Task to complete — Within the entries underneath, how many lines include the string "zinc"? State only the number.

Dataset records —

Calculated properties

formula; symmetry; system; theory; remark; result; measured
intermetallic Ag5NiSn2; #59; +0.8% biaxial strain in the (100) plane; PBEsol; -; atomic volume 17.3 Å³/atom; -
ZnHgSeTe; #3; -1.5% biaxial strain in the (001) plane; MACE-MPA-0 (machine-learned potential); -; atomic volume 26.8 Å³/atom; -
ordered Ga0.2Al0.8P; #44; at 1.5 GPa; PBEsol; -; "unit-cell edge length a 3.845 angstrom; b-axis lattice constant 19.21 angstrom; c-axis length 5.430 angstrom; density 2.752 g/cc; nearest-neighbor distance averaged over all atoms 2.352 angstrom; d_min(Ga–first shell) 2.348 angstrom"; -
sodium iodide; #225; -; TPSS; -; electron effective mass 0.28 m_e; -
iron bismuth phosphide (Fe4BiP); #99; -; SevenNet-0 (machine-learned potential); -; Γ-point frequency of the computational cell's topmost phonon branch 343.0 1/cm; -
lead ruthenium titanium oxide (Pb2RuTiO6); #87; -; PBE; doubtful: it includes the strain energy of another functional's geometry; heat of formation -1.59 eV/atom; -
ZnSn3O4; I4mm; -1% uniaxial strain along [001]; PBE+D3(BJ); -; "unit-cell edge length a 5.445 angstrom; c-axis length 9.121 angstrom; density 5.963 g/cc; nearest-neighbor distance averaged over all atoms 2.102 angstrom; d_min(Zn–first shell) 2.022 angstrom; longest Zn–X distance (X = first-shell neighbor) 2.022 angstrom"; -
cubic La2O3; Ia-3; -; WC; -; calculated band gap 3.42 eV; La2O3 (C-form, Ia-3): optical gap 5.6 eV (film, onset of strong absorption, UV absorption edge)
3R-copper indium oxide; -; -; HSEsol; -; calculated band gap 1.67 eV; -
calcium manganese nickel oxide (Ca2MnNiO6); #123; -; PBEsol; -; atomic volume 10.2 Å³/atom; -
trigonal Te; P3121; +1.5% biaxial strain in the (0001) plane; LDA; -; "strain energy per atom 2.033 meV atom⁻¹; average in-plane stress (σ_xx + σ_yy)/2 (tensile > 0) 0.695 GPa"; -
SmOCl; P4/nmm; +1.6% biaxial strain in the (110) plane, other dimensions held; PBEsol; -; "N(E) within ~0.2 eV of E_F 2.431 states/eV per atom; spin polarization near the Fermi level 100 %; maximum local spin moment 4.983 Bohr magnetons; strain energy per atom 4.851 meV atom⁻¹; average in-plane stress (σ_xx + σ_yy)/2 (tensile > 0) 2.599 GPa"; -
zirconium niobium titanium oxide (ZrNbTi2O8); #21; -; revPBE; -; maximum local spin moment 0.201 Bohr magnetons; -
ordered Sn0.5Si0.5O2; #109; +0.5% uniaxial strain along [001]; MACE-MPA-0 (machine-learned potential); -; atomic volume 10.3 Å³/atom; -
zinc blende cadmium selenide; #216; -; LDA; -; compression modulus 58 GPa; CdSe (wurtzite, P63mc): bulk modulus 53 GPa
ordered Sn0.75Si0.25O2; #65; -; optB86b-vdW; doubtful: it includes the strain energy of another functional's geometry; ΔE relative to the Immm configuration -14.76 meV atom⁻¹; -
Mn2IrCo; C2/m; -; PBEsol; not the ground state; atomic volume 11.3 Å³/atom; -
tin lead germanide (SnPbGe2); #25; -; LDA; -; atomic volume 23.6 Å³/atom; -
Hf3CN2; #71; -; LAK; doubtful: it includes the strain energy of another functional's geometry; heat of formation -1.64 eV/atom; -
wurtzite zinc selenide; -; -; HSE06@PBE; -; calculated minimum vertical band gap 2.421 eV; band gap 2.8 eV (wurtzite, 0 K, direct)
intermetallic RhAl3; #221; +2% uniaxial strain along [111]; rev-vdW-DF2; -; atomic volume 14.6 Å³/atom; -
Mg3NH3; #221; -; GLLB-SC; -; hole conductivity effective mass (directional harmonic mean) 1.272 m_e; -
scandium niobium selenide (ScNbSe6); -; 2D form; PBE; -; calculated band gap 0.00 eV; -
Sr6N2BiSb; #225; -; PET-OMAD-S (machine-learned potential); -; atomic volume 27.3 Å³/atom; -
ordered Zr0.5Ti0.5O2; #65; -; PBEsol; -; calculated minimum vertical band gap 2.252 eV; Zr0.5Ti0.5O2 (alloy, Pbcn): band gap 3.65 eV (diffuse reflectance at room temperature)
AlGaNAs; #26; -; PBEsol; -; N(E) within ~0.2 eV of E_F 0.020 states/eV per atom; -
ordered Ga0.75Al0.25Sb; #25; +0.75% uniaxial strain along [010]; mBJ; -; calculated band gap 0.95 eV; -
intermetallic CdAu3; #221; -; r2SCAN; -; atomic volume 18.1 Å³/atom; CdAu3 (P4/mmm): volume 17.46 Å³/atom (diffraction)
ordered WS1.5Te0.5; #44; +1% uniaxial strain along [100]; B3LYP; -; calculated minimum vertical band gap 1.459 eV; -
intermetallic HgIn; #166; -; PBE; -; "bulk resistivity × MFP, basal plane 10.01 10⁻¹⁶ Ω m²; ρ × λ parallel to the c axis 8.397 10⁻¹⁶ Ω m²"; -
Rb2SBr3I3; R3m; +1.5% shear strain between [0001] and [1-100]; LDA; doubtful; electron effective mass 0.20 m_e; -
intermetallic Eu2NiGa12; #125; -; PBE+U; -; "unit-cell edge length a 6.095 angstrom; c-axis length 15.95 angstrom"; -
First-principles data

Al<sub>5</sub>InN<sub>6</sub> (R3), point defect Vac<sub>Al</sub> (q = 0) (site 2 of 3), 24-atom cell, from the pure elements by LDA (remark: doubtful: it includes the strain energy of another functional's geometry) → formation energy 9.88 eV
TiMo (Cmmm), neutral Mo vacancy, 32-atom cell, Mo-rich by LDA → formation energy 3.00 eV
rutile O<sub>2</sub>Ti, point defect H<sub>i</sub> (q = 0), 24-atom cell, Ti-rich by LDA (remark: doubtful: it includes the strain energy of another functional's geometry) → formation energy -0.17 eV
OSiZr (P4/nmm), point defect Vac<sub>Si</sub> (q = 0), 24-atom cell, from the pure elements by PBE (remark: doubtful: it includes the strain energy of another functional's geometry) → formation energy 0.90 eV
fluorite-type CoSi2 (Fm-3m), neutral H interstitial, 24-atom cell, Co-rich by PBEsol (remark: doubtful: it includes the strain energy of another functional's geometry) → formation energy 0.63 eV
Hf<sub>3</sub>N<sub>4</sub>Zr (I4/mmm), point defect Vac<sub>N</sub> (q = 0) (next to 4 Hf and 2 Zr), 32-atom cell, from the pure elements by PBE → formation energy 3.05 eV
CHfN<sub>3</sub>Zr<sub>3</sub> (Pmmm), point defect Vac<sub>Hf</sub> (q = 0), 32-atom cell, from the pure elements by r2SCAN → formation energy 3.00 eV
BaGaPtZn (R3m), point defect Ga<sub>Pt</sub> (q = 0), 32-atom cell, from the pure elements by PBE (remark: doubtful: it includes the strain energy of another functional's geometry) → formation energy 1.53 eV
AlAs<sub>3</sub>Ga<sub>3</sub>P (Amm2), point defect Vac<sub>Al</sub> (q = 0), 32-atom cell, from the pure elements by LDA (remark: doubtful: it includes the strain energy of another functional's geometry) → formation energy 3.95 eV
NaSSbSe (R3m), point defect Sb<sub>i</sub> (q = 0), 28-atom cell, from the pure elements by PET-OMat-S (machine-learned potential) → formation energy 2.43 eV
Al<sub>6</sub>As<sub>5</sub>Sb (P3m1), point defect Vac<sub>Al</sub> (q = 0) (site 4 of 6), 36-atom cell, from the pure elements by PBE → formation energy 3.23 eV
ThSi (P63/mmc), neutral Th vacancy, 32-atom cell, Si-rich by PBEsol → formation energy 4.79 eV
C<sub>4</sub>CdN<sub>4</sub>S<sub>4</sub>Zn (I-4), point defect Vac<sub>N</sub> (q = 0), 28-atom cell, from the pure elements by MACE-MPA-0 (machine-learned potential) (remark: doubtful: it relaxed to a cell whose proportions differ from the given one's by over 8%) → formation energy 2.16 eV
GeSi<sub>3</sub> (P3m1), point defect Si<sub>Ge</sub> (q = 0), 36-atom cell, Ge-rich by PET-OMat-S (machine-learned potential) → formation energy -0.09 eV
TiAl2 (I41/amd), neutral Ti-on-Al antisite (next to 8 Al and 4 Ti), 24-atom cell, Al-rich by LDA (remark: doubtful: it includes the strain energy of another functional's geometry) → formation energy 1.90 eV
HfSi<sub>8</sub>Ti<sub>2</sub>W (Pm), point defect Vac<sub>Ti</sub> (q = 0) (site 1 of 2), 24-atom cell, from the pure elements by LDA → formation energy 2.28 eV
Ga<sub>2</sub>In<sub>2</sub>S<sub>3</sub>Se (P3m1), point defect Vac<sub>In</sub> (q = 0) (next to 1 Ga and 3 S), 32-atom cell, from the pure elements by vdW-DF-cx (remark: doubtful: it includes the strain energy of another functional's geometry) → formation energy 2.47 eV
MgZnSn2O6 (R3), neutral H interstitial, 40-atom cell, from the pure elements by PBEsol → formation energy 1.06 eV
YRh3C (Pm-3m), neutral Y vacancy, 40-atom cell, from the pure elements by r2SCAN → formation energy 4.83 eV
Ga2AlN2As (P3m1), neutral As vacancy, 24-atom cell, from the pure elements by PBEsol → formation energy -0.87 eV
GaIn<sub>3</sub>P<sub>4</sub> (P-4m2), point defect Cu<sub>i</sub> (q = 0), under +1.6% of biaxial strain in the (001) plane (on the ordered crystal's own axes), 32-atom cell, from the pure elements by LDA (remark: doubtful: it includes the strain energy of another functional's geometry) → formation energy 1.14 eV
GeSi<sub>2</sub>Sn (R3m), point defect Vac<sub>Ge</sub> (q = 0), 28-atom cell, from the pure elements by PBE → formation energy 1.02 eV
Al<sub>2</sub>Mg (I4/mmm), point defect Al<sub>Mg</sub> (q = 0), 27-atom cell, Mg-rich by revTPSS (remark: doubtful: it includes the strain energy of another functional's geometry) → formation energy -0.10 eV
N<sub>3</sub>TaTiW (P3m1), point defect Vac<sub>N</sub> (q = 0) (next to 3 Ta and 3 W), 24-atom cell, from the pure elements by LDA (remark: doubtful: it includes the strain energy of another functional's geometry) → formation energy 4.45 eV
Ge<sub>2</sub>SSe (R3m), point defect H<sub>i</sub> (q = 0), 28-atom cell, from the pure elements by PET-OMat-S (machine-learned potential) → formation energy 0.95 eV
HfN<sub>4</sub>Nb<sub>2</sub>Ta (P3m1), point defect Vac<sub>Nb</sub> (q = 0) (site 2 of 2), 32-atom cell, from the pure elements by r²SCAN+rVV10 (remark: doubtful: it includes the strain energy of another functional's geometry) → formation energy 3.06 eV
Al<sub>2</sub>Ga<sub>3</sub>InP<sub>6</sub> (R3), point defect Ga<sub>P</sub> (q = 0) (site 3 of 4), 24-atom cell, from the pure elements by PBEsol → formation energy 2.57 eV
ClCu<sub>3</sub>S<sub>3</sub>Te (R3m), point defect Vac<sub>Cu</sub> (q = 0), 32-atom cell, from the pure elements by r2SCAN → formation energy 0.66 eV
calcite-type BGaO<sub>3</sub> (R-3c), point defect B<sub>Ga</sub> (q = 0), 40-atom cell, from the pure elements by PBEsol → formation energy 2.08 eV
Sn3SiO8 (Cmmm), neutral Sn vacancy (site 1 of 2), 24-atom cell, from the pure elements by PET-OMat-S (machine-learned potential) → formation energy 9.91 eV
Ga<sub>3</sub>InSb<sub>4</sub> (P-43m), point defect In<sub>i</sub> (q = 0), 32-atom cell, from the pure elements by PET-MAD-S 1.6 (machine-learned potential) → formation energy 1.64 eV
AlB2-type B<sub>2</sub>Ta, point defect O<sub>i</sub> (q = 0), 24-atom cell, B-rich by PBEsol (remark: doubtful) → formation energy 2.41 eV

Exercise response — 2